Whereas I could pluck out certain songs on In Rainbows that were catchy in their dark, swooning way (“House Of Cards,” “Reckoner), the material here just has to take its time to grow on you. At first listen, as opener “Bloom” lurches and shuffles, piano lines falling all over the shambling drums and Yorke’s vocals a warble amid the cold bleeps, I just felt lost. But slowly, you settle into the mood, becoming enveloped into the sound. It’s such an interesting shift to have the lyrics be pushed to the back and the way the instruments interact with Yorke’s voice become the focus of these songs. But it’s a tactic, a style, that’s inescapably Radiohead, and it grows on you.
“Morning Mr. Magpie” and “Little By Little” hold the energy of “Bloom,” the tight flickers of guitars becoming almost claustrophobic, especially as Yorke repeats, “You stole it all, give it back” on “Magpie” and you get a real sense of the insidiousness, the desperation. It’s incredible, really, how much meat Radiohead gets out of the most seemingly flighty, gauzy combination of sounds. In the space of a thirty-seven minute album, they sound insidiously creepy (the cramped beats of “Feral”), romantic (“Give Up The Ghost”), sinister, beautiful, and everything in between.
Indeed, as the album settles into its second half, a suite of quieter, more spaced-out tunes, the tension is amped up all the more. “Codex” barely incorporates more than piano and ghostly noise for its first minute, but by the end, it becomes a beautiful swirl that burrows its way into your consciousness. Meanwhile, “Give Up The Ghost” is utterly gorgeous as well, the echo effects giving a slow-melting quality to Yorke’s voice that pairs nicely with the spacious instrumentation.

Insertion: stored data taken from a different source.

Surrogate-model predictions

Formula & Theory & Remark & Result \\
\hline
Pm-3m SrTl(110) on Pna21 BiInO3(010) & ML-r2SCAN+rVV10 & this method failed a lab check: work of separation & work of separation per unit area 1.75 J m⁻² \\
TmIn$_{3}$(110) [Pm$\bar{3}$m]/Lu$_{2}$Si$_{2}$O$_{7}$(010) [C2/m] interface & ML-r2SCAN+rVV10 & this method failed a lab check: work of separation & work of separation per unit area 1.43 J m⁻² \\
W(110) [Pm$\bar{3}$n]/Sc$_{2}$Te$_{3}$(001) [Fddd] interface & ML-r2SCAN+rVV10 & this method failed a lab check: work of separation & work of separation per unit area 1.94 J m⁻² \\
GaN(0001)A [P6$_{3}$mc]/AgScO$_{2}$(0001) [R$\bar{3}$m] interface & ML-r2SCAN+rVV10 & - & work of separation per unit area 1.92 J m⁻² \\
Tc(0001) [P6$_{3}$/mmc]/CoSi$_{2}$(111) [Fm$\bar{3}$m] interface & ML-r2SCAN+rVV10 & - & work of separation per unit area 4.18 J m⁻² \\
SnSb$_{2}$Te$_{4}$(0001) [R$\bar{3}$m]/Rb$_{2}$Te(111) [Fm$\bar{3}$m] interface & ML-r2SCAN+rVV10 & - & work of separation per unit area 0.22 J m⁻² \\
diamond-type C(110)/Al(001) interface & ML-r2SCAN+rVV10 & this method failed its lab check & interface separation energy 4.17 J m⁻² \\
I4/mmm Pt2Si(100) on I41/a BaWO4(001) & ML-r2SCAN+rVV10 & this method failed a lab check: work of separation & work of separation per unit area 0.56 J m⁻² \\
Ir$_{2}$P(110) [Fm$\bar{3}$m]/BiVO$_{4}$(11$\bar{1}$) [C2/c] interface & ML-r2SCAN+rVV10 & this method failed a lab check: work of separation & work of separation per unit area 0.86 J m⁻² \\
PdCu$_{3}$(100) [Pm$\bar{3}$m]/NbN(10$\bar{1}$1) [P$\bar{6}$m2] interface & ML-r2SCAN+rVV10 & - & work of separation per unit area 3.48 J m⁻² \\
Ni$_{2}$B(112)/K(110) interface & ML-r2SCAN+rVV10 & this method has passed no lab check, and failed one on pairs that react & interface separation energy 1.42 J m⁻² \\
SrRuO$_{3}$(010) [Pnma]/ErSb(100) [Fm$\bar{3}$m] interface & ML-r2SCAN+rVV10 & - & work of separation per unit area 2.99 J m⁻² \\
CaAg(010) [Cmcm]/WC(10$\bar{1}$0) [P$\bar{6}$m2] interface & ML-r2SCAN+rVV10 & - & work of separation per unit area 2.28 J m⁻² \\
NiSi$_{2}$(111) [Fm$\bar{3}$m]/LaGa$_{2}$(0001) [P6/mmm] interface & ML-r2SCAN+rVV10 & - & work of separation per unit area 2.61 J m⁻² \\
Mo$_{5}$Si$_{3}$(110) [I4/mcm]/CdS(110) [F$\bar{4}$3m] interface & ML-r2SCAN+rVV10 & this method failed a lab check: work of separation & work of separation per unit area 2.04 J m⁻² \\
Co$_{2}$Si(100) [Pnma]/LaSb(100) [Fm$\bar{3}$m] interface & ML-r2SCAN+rVV10 & - & work of separation per unit area 2.63 J m⁻² \\
YVO$_{4}$(110)/K(110) interface & ML-r2SCAN+rVV10 & this method failed a lab check: a work of adhesion's change between two substrates & interface separation energy 0.71 J m⁻² \\
SrZn$_{2}$P$_{2}$(10$\bar{1}$1) [P$\bar{3}$m1]/PrOI(001) [P4/nmm] interface & ML-r2SCAN+rVV10 & - & work of separation per unit area 0.24 J m⁻² \\
Pmn21 WTe2(001) on Im-3m Ta(110) & ML-r2SCAN+rVV10 & - & work of separation per unit area 1.68 J m⁻² \\
PdHg(101) [P4/mmm]/Ni$_{3}$S$_{2}$(10$\bar{1}$1) [R32] interface & ML-r2SCAN+rVV10 & - & work of separation per unit area 1.4 J m⁻² \\
Pm-3n V3Si(111) on P4/mmm NbRu(110) & ML-r2SCAN+rVV10 & - & work of separation per unit area 4.66 J m⁻² \\
Ti$_{3}$Al(0001) [P6$_{3}$/mmc]/BiO$_{2}$(100) [C2/c] interface & ML-r2SCAN+rVV10 & this method failed a lab check: work of separation & work of separation per unit area 6.72 J m⁻² \\
In(001) [I4/mmm]/NaF(100) [Fm$\bar{3}$m] interface & ML-r2SCAN+rVV10 & this method failed a lab check: work of separation & work of separation per unit area 0.29 J m⁻² \\
PtSb(10$\bar{1}$1) [P6$_{3}$/mmc]/TiGe$_{2}$(010) [Fddd] interface & ML-r2SCAN+rVV10 & - & work of separation per unit area 2.17 J m⁻² \\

The first time I listened to this album all the way through, I was prepared to write a negative review. I couldn’t get a foothold, and I just felt like I wasn’t getting it. This is the stuff that critics catfight viciously about, the music that writers find all sorts of hidden messages and nuances in? And then, suddenly, listening to it for a third time sitting in a quiet place with good headphones and the rain streaking down, it clicked into place. Of course, there’s a time and a place for meandering, dense music, where nothing is handed to you and everything is a puzzle that needs to be put back into place. The King Of Limbs might not be for everyone, but if you do like Radiohead, it’s definitely worth the time it takes to delve into.